A road lined with live oaks and azaleas in Bonaventure Cemetery in Savannah
A road lined with live oaks and azaleas in Bonaventure Cemetery in Savannah © Land by Sea / Getty Images

Best time to visit Bonaventure Cemetery

Admission to Bonaventure is free as are the guided tours of the 100-acre property. The rainy season in Savannah lasts from the end of May to mid-September, peaking in early August, so if you’re visiting in the summer plan accordingly; an umbrella, rain boots, and maybe a light jacket will do the trick.

And let’s not forget that coastal Southern heat – the hottest day of the year in Savannah is July 22 with an average high of 91F. Make sure you drink lots of water (and maybe even bring a cooler!) if you plan to spend extended periods of time outdoors in the warmer months.

Ready to learn? You can download the site’s mobile app on your phone for a self-guided tour and visit the graves of Mercer and poet Conrad Aiken at your leisure. You can also buy an illustrated map for just $8.

It might be surprising that one of the most visited gravesites at Bonaventure is that of Little Gracie Watson, the daughter of Wales J. and Frances Watson. The family, originally from Massachusetts, managed the Pulaski Hotel downtown in Johnson Square and Little Gracie was often seen playing at the property. She died a couple of days before Easter at just six years old.

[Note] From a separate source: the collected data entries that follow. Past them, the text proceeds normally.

compound  symmetry  case  functional  remark  result  experiment
t-Se  -  biaxial ε∥ = -0.8%, (0001) plane  r²SCAN+D3(BJ)  -  calculated direct gap Eg,dir 0.643 eV  unstrained Se (P3221): smallest direct gap = 1.95 eV (at an unstated temperature)
Sn₄S₅Se₃  P3m1, #156  in the unit cell of Mo₄S₅Se₃  PBE+D3(BJ)  -  mean nearest-neighbor separation 2.624 Å; average distance from the Sn site to its 6 nearest neighbors 2.639 Å  -
TlSbZr₂O₆  Amm2, #38  -  DFT-PBE  doubtful: it includes the strain energy of another functional's geometry  heat of formation -2.33 eV atom⁻¹  -
WVO₄  Pc, #7  -  WC  doubtful: it includes the strain energy of another functional's geometry  heat of formation -2.29 eV atom⁻¹  -
ZrTiO₄  Pc, #7  [001], [010] shear strain component = +3.6%  DFT-PBEsol  -  mean nearest-neighbor separation 1.910 Å; minimum first-shell distance around Ti 1.830 Å; d_max from Ti to its first coordination shell 2.106 Å  -
Rb₂InScF₆  Fm-3m, #225  -  DFT-PBEsol  -  calculated bandgap 3.63 eV  -
PtCoSi₄  P4/mmm, #123  -  DFT-PBE  -  mass per unit volume 7.012 g/cm³; mean nearest-neighbor separation 2.364 Å; a-axis length 3.850 Å; c-axis lattice parameter 5.855 Å; average distance from the Pt site to its 8 nearest neighbors 2.506 Å  -
α-KHF2  I4/mcm  -1.5% uniaxial strain along [100]  MACE-MPA-0 (machine-learned potential)  -  E_strained − E_unstrained 0.435 meV/atom; tension-positive uniaxial stress -0.643 GPa  -
Bi₄S₃Se₃  -  atomically thin sheet  DFT-HSE06  -  calculated direct gap Eg,dir 1.788 eV  -
W4S3Te5  Pm  -  PET-OMat-S (machine-learned potential)  doubtful: it includes the strain energy of another functional's geometry  heat of formation -0.26 eV atom⁻¹  -
Al₄Te₂SeS  P3m1, #156  -  HSE06@PBE  -  calculated direct gap Eg,dir 1.957 eV  -
Mn₂NiGaN  P4/mmm, #123  [001], [100] shear strain component = +3.6%  DFT (LDA)  -  net magnetization 0.58 μB/atom  -
YSi₂TaO₈  I-4m2, #119  -  DFT-PBEsol  -  calculated direct gap Eg,dir 3.658 eV  -
Li₂BiNbO₆  R-3, #148  -  vdW-DF  -  elastic stiffness c13 63.35 GPa; elastic stiffness c33 148.2 GPa; elastic stiffness c44 73.91 GPa; polycrystalline Poisson's ratio ν (Hill average) 0.228; polycrystalline P-wave velocity 5.754 km s⁻¹; transverse acoustic velocity vT in polycrystalline form 3.416 km s⁻¹  -
TaNbS₃Se  P3m1, #156  biaxial ε∥ = +1.6%, (0001) plane  optB88-vdW  -  mean density of states in a window of roughly ±0.2 eV centred on EF 0.876 states/eV per atom  -
GeBiSbTe₄  R3m, #160  +1.6% uniaxial deformation along [1-100], cell otherwise fixed  rev-vdW-DF2  doubtful  mean density of states in a window of roughly ±0.2 eV centred on EF 0.173 states/eV per atom  -
fcc Co  -  at 20 GPa  PET-OMat-S (machine-learned potential)  -  atomic volume 9.5 Å3/atom  Co (Fm-3m) at ambient pressure: volume = 11.13 Å³/atom (diffraction)
trigonal Mg₃As₂  -  -  DFT-PBEsol  -  hole eff. mass (directional harmonic avg.) 0.165 m0; isotropic shear modulus μ (Hill approximation) 25.90 GPa; VRH Young's modulus 67.46 GPa; elastic stiffness c11 101.8 GPa; elastic stiffness c12 48.55 GPa  -
9R-ZnS  -  -  Stillinger-Weber (force field)  -  isotropic shear modulus μ (Hill approximation) 22.30 GPa; VRH Young's modulus 61.21 GPa; elastic stiffness c11 111.5 GPa; elastic stiffness c12 65.27 GPa; elastic stiffness c13 63.49 GPa; elastic stiffness c33 111.8 GPa  ZnS (F-43m): Young's modulus = 74.5 GPa (Cleartran); ZnS (sphalerite, F-43m): shear modulus = 32.3 GPa (isotropic polycrystalline average)
LiBeAs  P4/nmm, #129  -  GLLB-SC  -  calculated bandgap 1.92 eV  -
cubic GeTe  Fm-3m, #225  -  DFT-PBEsol  -  calculated bandgap 0.19 eV  GeTe (amorphous): optical gap = 0.5 eV (300 K, photon energy where absorption coefficient is 100 cm-1, optical absorption)
Co4OF6  Ccce  -  PBE+U  -  a-axis length 9.872 Å; lattice parameter b 9.898 Å; c-axis lattice parameter 5.004 Å  -
ZrTiSi2  Pmm2  -  DFT (LDA)  -  transverse acoustic velocity vT in polycrystalline form 2.957 km s⁻¹; θD^el 396.9 K  -
NaYZr₂O₆  Amm2, #38  at 1.5 GPa  r²SCAN+D3(BJ)  -  effective mass of electrons 0.51 m0  -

Calculated properties

compound; space group; case; method; remark; result; experiment
InCl; Cmcm; (001) surface, 11.3 Å film; HSE06@PBE; -; EA 3.10 eV; -
Ga4B2Sb5P; P1; -; r2SCAN; doubtful: the gap is so narrow that the bands may be inverted; directionally averaged hole effective mass (harmonic mean) 0.124 m₀; -
Sc2GaN3(10-10); P-3m1; 8.1 Å film; PBEsol; -; "average distance from each atom to its closest neighbor 2.018 Å; slab thickness between the outermost nuclei 7.044 Å; minimum nearest-neighbour distance 1.898 Å"; -
ZnPb; Pm-3m; Cd substituting for Zn, 1 in 16; r2SCAN; -; "lattice parameter a 3.623 Å; average bond length at the dopant site (8 nearest neighbors) 3.237 Å; atomic volume change ΔΩ/Ω_0 1.040 %"; -
MnFe2Si; Fm-3m; (110) surface, 7.7 Å film; LDA; -; magnetic moment 0.51 μB/atom; -
TaNbC2; P4/mmm; -; PBEsol; -; "lattice parameter a 3.142 Å; cell parameter along the c axis 4.443 Å"; -
LaAuAl3; I4mm; -; r2SCAN; -; density of states within about 0.2 eV of the Fermi energy 0.238 states/eV per atom; -
Hf2ZrS6; C2/m; sheet, 2 layers; PBE; -; ionization energy 6.53 eV; -
PtPdGeSi; Pm; iridium-for-platinum substitution (site 2 of 2), 1 in 8; PBEsol; -; density of states within about 0.4 eV of the Fermi energy 0.260 states/eV per atom; -
MgAl3B8; Pmmm; -; PBEsol; -; density of states within about 0.4 eV of the Fermi energy 0.102 states/eV per atom; -
B2 NiMn; Pm-3m; -; PBEsol; -; magnetic moment 2.16 μB/atom; -
HfZrTiSe6; R3; sheet, 1 layer; PBE+D3(BJ); -; EA 5.23 eV; -
β-Ge3N4; P63/m; (0001) surface, 7.8 Å film; PBE; -; EA 5.23 eV; -
ordered Al0.5Ga0.5N(11-20); P3m1; 7.9 Å film; PBEsol; -; "average distance from each atom to its closest neighbor 1.861 Å; slab thickness between the outermost nuclei 6.399 Å; minimum nearest-neighbour distance 1.796 Å"; -
BaPd2As2; P2/m; neutral missing barium atom, 30-atom cell, from the pure elements; PBE; doubtful: it includes the strain energy of another functional's geometry; E_form 3.39 eV; -
SrCd2P2; -; (0001) film, about 15 Å thick (on the ordered crystal's own axes), with Zn for the outermost Cd; PBE; -; ionization energy 4.94 eV; -
CsRbGa2S4; C2; -; PBE; without LO-TO splitting; highest optical phonon frequency at Γ 384 cm-1; -
anatase-type IrO2; -; neutral iridium self-interstitial, 30-atom cell; r2SCAN; -; density of states within about 0.4 eV of the Fermi energy 0.421 states/eV per atom; -
CsNbWO6; Imma; neutral O vacancy (next to 2 Nb), 36-atom cell; vdW-DF-cx; -; largest atomic spin magnetic moment 0.363 μB; -
rock salt MgO; -; -; HSE06@PBE; -; calculated lowest direct band-gap energy E_dir 6.630 eV; band gap 8.0 eV (NaCl type)
Sc2MnSe4; I41/amd; antimony-for-manganese substitution, 1 in 4; LDA; doubtful: the moment doesn't fit the electron count, so bands are partly filled on this k-mesh; "cell spin magnetic moment 14.34 μB; largest atomic spin magnetic moment 4.307 μB"; -
gamma-MoNi3(100); -; 6.4 Å film; r2SCAN; -; work function Φ 5.00 eV; -
ordered Zn0.25Cd0.75Se; I-42m; isolated sheet, 3 layers; PBE+D3(BJ); -; "average distance from each atom to its closest neighbor 2.622 Å; thickness d from the bottommost to the topmost atom 12.59 Å; mean interlayer spacing ⟨d⟩ 4.790 Å"; -
IrPt2PdSi4; Pm; neutral missing silicon atom (site 1 of 4), 32-atom cell; PBE; -; "mean outward NN displacement Δr around the defect 0.007 Å; maximum host-atom displacement Δr_max 0.112 Å"; -
CuCo2BiO4; P-1; -; r2SCAN+rVV10; doubtful; density of states within about 0.4 eV of the Fermi energy 0.238 states/eV per atom; -
ScTaGe4(110); F222; 8.9 Å film; PBE; -; work function Φ 3.85 eV; -
LaRhSi3(100); I4mm; 8.5 Å film; PBEsol; -; surface energy per unit area 1.34 J/m^2; -
HfTiO4; P-421m; (100) surface, 4.8 Å film; PBE; -; surface energy per unit area 0.82 J/m^2; -
face-centered cubic Au(001); -; 4.1 Å film; optB88-vdW; -; work function Φ 5.61 eV; work function 5.47 eV (fcc, single crystal, (001) face)
Nb2GeS(010); Imm2; 6.9 Å film; PBEsol; -; work function Φ 4.51 eV; -
NiAs-type CrSb; P63/mmc; (11-20) surface, 4.0 Å film; PBE; -; magnetic moment 1.50 μB/atom; -
WVS4; C2/m; isolated sheet, 1 layer; PBE+D3(BJ); -; work function Φ 5.84 eV; -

People flock to visit her grave and it’s said that sometimes, late at night, her ghost is spotted skipping through the plants at Johnson Square near where the Pulaski Hotel once stood.

Private tours of Bonaventure are available for non-profits as well as school groups with a minimum of 10 people. Local tour companies offer tours for smaller groups, as well.

Getting there

From Savannah’s Historic District, you can get to Bonaventure by car, ride service, bus (take Line 10 at Oglethorpe & Abercorn EB and get off at Georgia & Bonaventure SB; it’s a 15-minute walk from the dropoff point so the journey would be about 36 minutes total) or on foot. The walk is long, though, and will take approximately an hour and 20 minutes.

Nearby hotels/restaurants

If you’re visiting Savannah for the first time, your best bet is to stay in a hotel in the Historic District, which is roughly three miles away. The Kimpton Brice Hotel is a great dog-friendly option. Mansion on Forsyth Park and Perry Lane Hotel are both a bit more luxurious.

After a long day of exploring, settle in for a magical sunset at The Wyld Dock Bar. Just 10 minutes from Bonaventure Cemetery, the Wyld is outdoors and on the water. Toast with a local beer to the living (or the dead) as you watch the sun disappear into the marsh.